Marson calls her publishing debut “the power of innocent optimism.”
At 52, she is a copywriter by occupation and an artist who paints and sculpts. About nine years ago, she wrote a short story that won honorable mention in a literary contest. Encouraged by the award, she began a new story but stopped at page seven and stashed it in a drawer. A writer-friend later read it and told her, “Just write it ‘til it’s finished.”
“If she said write a ‘book,’ I would have said she was crazy,” Marson recalled from her home in Tucson, Ariz.
“But she said, ‘Write it ‘til it’s finished,’ which is a whole different territory. That’s saying a page a day, that’s like learning to run a marathon a mile at a time, that’s like building a house brick by brick. It’s totally different from the big daunting picture of the final product.”
After one year, Marson finished her unfinished literary symphony: The 371-page “Sleeping With Schubert” was born.
Like Marson, Liza Durbin also had never been involved in her own artistic venture.
After Liza realizes that Schubert has inhabited her being, she gradually breaks the news to her parents, her former boyfriend and her fashionista sister with the bottomless bank account.

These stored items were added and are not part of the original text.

Relaxed structures: Ca3Au9Sn2

One point defect at a time was put into Ca3Au9Sn2: Au-on-Sn antisite; Au vacancy (next to 4 Au and 4 Sn); He interstitial. The perfect cell has 28 atoms. Its lattice was held, and the atoms relaxed.

Ca3Au9Sn2 (C2/m), relaxed in r2SCAN:
{"group": "C2/m", "cell": {"a": 14.207, "b": 10.425, "c": 4.324, "beta": 107.72}, "sites": [["Au", "2b", 0, 0.5, 0], ["Au", "8j", 0.1458, 0.2979, 0.1458], ["Au", "8j", 0.1525, 0.1282, 0.6524], ["Ca", "2a", 0, 0, 0], ["Ca", "4i", 0.2105, 0.5, 0.7106], ["Sn", "4h", 0, 0.3097, 0.5]]}

Ca3Au9Sn2 (C2/m), relaxed in PBEsol:
{"group": "C2/m", "cell": {"a": 14.1, "b": 10.245, "c": 4.327, "beta": 107.87}, "sites": [["Au", "2b", 0, 0.5, 0], ["Au", "8j", 0.1454, 0.2976, 0.1455], ["Au", "8j", 0.1534, 0.1295, 0.6535], ["Ca", "2a", 0, 0, 0], ["Ca", "4i", 0.2116, 0.5, 0.7114], ["Sn", "4h", 0, 0.3105, 0.5]]}

A neutral Au-on-Sn antisite in Ca3Au9Sn2 (C2/m), 28-atom cell, relaxed in r2SCAN:
28
Lattice="8.6488 0 0 2.1622 -5.2124 -6.7665 2.1622 5.2124 -6.7665" pbc="T T T"
Au 6.499 1.351 -11.482
Au 10.81 -1.363 -11.431
Au 6.487 -1.317 -11.432
Au 10.802 1.314 -11.42
Ca 8.636 0.037 -9.592
Ca 4.336 0.059 -9.542
Au 6.497 -2.122 -8.713
Au 10.799 -2.092 -8.71
Au 6.448 2.13 -8.708
Au 10.847 2.117 -8.682
Sn 8.649 -2.068 -6.766
Sn 4.324 -1.933 -6.766
Au 6.552 0.012 -6.791
Au 4.324 1.972 -6.766
Sn 8.649 2.002 -6.766
Ca 2.188 5.1 -6.755
Ca 6.461 5.1 -6.778
Au 10.746 0.012 -6.742
Au 6.45 2.117 -4.851
Au 2.152 -2.122 -4.82
Au 6.499 -2.092 -4.823
Au 2.201 2.13 -4.825
Ca 4.313 0.059 -3.991
Ca 8.661 0.037 -3.941
Au 6.487 -1.363 -2.102
Au 2.162 -1.317 -2.101
Au 6.496 1.314 -2.113
Au 2.15 1.351 -2.051

A neutral Au-on-Sn antisite in Ca3Au9Sn2 (C2/m), 28-atom cell, relaxed in PBEsol:
28
Lattice="8.6544 0 0 2.1636 -5.1223 -6.71 2.1636 5.1223 -6.71" pbc="T T T"
Au 6.501 1.351 -11.355
Au 10.814 -1.357 -11.317
Au 6.499 -1.3 -11.347
Au 10.808 1.302 -11.305
Ca 8.638 0.038 -9.525
Ca 4.343 0.051 -9.477
Au 6.506 -2.09 -8.652
Au 10.803 -2.061 -8.624
Au 6.446 2.109 -8.62
Au 10.858 2.081 -8.594
Sn 8.654 -2.018 -6.71
Sn 4.327 -1.9 -6.71
Au 6.544 0.007 -6.745
Au 10.765 0.007 -6.675
Au 4.327 1.9 -6.71
Sn 8.654 1.963 -6.71
Ca 2.189 5.021 -6.696
Ca 6.466 5.021 -6.724
Au 2.148 -2.09 -4.768
Au 6.506 -2.061 -4.796
Au 2.208 2.109 -4.8
Au 6.451 2.081 -4.826
Ca 8.671 0.038 -3.895
Ca 4.312 0.051 -3.943
Au 6.495 -1.357 -2.103
Au 2.155 -1.3 -2.073
Au 6.501 1.302 -2.115
Au 2.153 1.351 -2.065

A neutral Au vacancy (next to 4 Au and 4 Sn) in Ca3Au9Sn2 (C2/m), 28-atom cell, relaxed in r2SCAN:
{"group": "C2/m", "cell": {"a": 14.207, "b": 10.425, "c": 8.649, "beta": 107.72}, "sites": [["Au", "2b", 0, 0.5, 0], ["Au", "8j", 0.1358, 0.3104, 0.5681], ["Au", "8j", 0.1452, 0.2928, 0.0725], ["Au", "8j", 0.1515, 0.1294, 0.8206], ["Au", "8j", 0.157, 0.1297, 0.3337], ["Ca", "2a", 0, 0, 0], ["Ca", "2c", 0, 0, 0.5], ["Ca", "4i", 0.2084, 0.5, 0.3493], ["Ca", "4i", 0.2125, 0.5, 0.8608], ["Sn", "8j", 0.0012, 0.3126, 0.251]]}

A neutral Au vacancy (next to 4 Au and 4 Sn) in Ca3Au9Sn2 (C2/m), 28-atom cell, relaxed in PBEsol:
{"group": "C2/m", "cell": {"a": 14.1, "b": 10.245, "c": 8.654, "beta": 107.87}, "sites": [["Au", "2b", 0, 0.5, 0], ["Au", "8j", 0.1344, 0.3129, 0.5675], ["Au", "8j", 0.1444, 0.2915, 0.0718], ["Au", "8j", 0.1524, 0.1311, 0.8191], ["Au", "8j", 0.1584, 0.1315, 0.336], ["Ca", "2a", 0, 0, 0], ["Ca", "2c", 0, 0, 0.5], ["Ca", "4i", 0.2097, 0.5, 0.3488], ["Ca", "4i", 0.215, 0.5, 0.8631], ["Sn", "8j", 0.0013, 0.3147, 0.2513]]}

A neutral He interstitial in Ca3Au9Sn2 (C2/m), 28-atom cell, relaxed in r2SCAN:
29
Lattice="8.6488 0 0 2.1622 -5.2124 -6.7665 2.1622 5.2124 -6.7665" pbc="T T T"
Au 10.887 -1.115 -11.985
Au 6.426 1.226 -11.497
Au 6.538 -1.491 -11.36
Au 10.848 1.499 -11.339
Ca 8.72 -0.104 -9.719
Ca 4.311 -0.019 -9.605
Au 10.842 -2.297 -9.445
Au 6.686 2 -8.771
Au 6.394 -2.057 -8.658
Au 10.874 2.027 -8.602
Au 10.619 -0.47 -7.234
He 10.543 -3.668 -6.885
Ca 6.411 -5.134 -6.776
Ca 2.513 4.741 -6.773
Sn 4.303 -2.036 -6.742
Sn 8.31 -1.935 -6.656
Sn 8.703 1.668 -6.741
Sn 4.361 1.966 -6.72
Au 6.26 0.011 -6.525
Au 2.251 -1.912 -4.775
Au 2.106 2.047 -4.791
Au 6.716 2.166 -4.687
Au 6.357 -2.158 -4.463
Ca 4.393 0.121 -3.869
Ca 8.62 -0.159 -3.775
Au 2.336 -1.472 -2.075
Au 2.164 1.248 -2.035
Au 6.383 1.386 -1.988
Au 6.561 -1.291 -1.739

A neutral He interstitial in Ca3Au9Sn2 (C2/m), 28-atom cell, relaxed in PBEsol:
29
Lattice="8.6544 0 0 2.1636 -5.1223 -6.71 2.1636 5.1223 -6.71" pbc="T T T"
Au 6.411 1.206 -11.354
Au 6.521 -1.508 -11.265
Au 10.864 1.469 -11.297
Ca 8.73 -0.111 -9.668
Ca 4.29 -0.028 -9.562
Au 10.861 -2.246 -9.418
Au 6.665 1.934 -8.652
Au 6.409 -1.991 -8.559
Au 10.822 2.049 -8.605
Au 10.75 -0.413 -7.201
He 10.6 -3.573 -6.869
Ca 6.382 -5.013 -6.709
Sn 4.338 -2.015 -6.652
Sn 8.717 1.585 -6.692
Sn 4.283 1.852 -6.679
Ca 2.526 4.674 -6.708
Sn 8.406 -1.854 -6.613
Au 6.293 -0.01 -6.416
Au 8.717 4.007 -5.255
Au 2.236 -1.861 -4.748
Au 2.078 1.987 -4.747
Au 6.711 2.129 -4.657
Au 6.37 -2.149 -4.349
Ca 4.402 0.114 -3.8
Ca 8.601 -0.176 -3.693
Au 2.33 -1.467 -2.053
Au 2.175 1.247 -2.03
Au 6.406 1.409 -1.978
Au 6.503 -1.247 -1.65
Relaxed structures from a DFT study of the etch step (*Ge)2(*SiH)SiH + HCl(g) → (*Ge)2SiHCl + *SiH2 (HCl breaking the Si-Si dimer bond; Ge in place of two of the site's Si neighbours) on Si(100)-(2×1), with one H on each dimer atom

They can include metastable forms and reference structures, such as a clean host or a free molecule. Learned potentials proposed many of the starting structures, and made any amorphous part.

A slab (ClGe2H25Si54), relaxed in r2SCAN+rVV10 with the first 32 atoms held:
82
Lattice="10.8715 0 0 0 10.8715 0 0 0 25" pbc="T T F"
H 0.806 0.806 6.005
H 6.239 0.804 6
H 1.912 1.912 6.005
H 7.35 1.914 6
H 3.524 3.524 6.005
H 8.957 3.522 6
H 4.63 4.63 6.005
H 10.068 4.632 6
H 0.804 6.239 6
H 6.242 6.242 6.005
H 7.348 7.348 6.005
H 1.914 7.35 6
H 3.522 8.957 6
H 8.959 8.959 6.005
H 4.632 10.068 6
H 10.066 10.066 6.005
Si 0 0 6.928
Si 5.436 0 6.928
Si 2.718 2.718 6.928
Si 8.154 2.718 6.928
Si 0 5.436 6.928
Si 5.436 5.436 6.928
Si 2.718 8.154 6.928
Si 8.154 8.154 6.928
Si 4.077 1.359 8.287
Si 9.513 1.359 8.287
Si 1.359 4.077 8.287
Si 6.795 4.077 8.287
Si 4.077 6.795 8.287
Si 9.513 6.795 8.287
Si 1.359 9.513 8.287
Si 6.795 9.513 8.287
Si 8.129 0.025 9.644
Si 5.46 2.694 9.645
Si 10.849 2.742 9.644
Si 8.175 5.413 9.642
Si 2.698 5.457 9.646
Si 0.022 8.133 9.64
Si 5.412 8.175 9.644
Si 2.741 10.848 9.641
Si 1.36 1.357 10.915
Si 4.082 4.076 10.923
Si 6.794 6.793 10.92
Si 9.512 9.514 10.915
Si 6.795 1.359 11.089
Si 9.509 4.077 11.082
Si 1.358 6.798 11.078
Si 4.076 9.513 11.083
Si 10.869 0.003 12.232
Si 2.727 2.706 12.228
Si 5.447 5.427 12.241
Si 8.15 8.158 12.229
Si 8.158 2.718 12.492
Si 10.855 5.455 12.47
Si 2.701 8.168 12.477
Si 5.438 10.864 12.488
Si 9.586 1.276 13.729
Si 3.996 1.42 13.723
Si 6.731 4.157 13.737
Si 9.432 6.879 13.718
Si 6.877 9.435 13.728
Si 1.274 9.591 13.723
Ge 1.419 4.003 13.75
Ge 4.152 6.736 13.77
Si 4.935 3.208 14.932
Si 10.361 8.66 14.944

The money comes in handy when it’s time to recast Liza the lawyer into Liza the musical sensation from nowhere. Sister Cassie, who stole away and married Liza’s boyfriend from her Cornell University days, does something forbidden in the world of classical music. Aggressively promoting Liza’s Carnegie Hall debut, she proclaims Liza’s arrival with a billboard in Times Square. As if that didn’t rattle the classical establishment enough, the ad uses a doctored photo of Liza in a revealing dress.
Cassie’s savvy PR works – it helps fill Carnegie. But the book doesn’t end there.
Marson said her goal wasn’t to write a metaphorical autobiography, but to encourage other writers.
“All over the world, there are great novels sitting in desk drawers … and there’s all kinds of people who have had inventions that are brilliant that don’t get off the drawing table because they’re waiting for permission, or they’re waiting for the right time … or whatever.
“I’m trying to encourage people to open up the unfinished side and try something new.”
Bonnie Marson’s first book, “Sleeping With Schubert,” has had surprising success.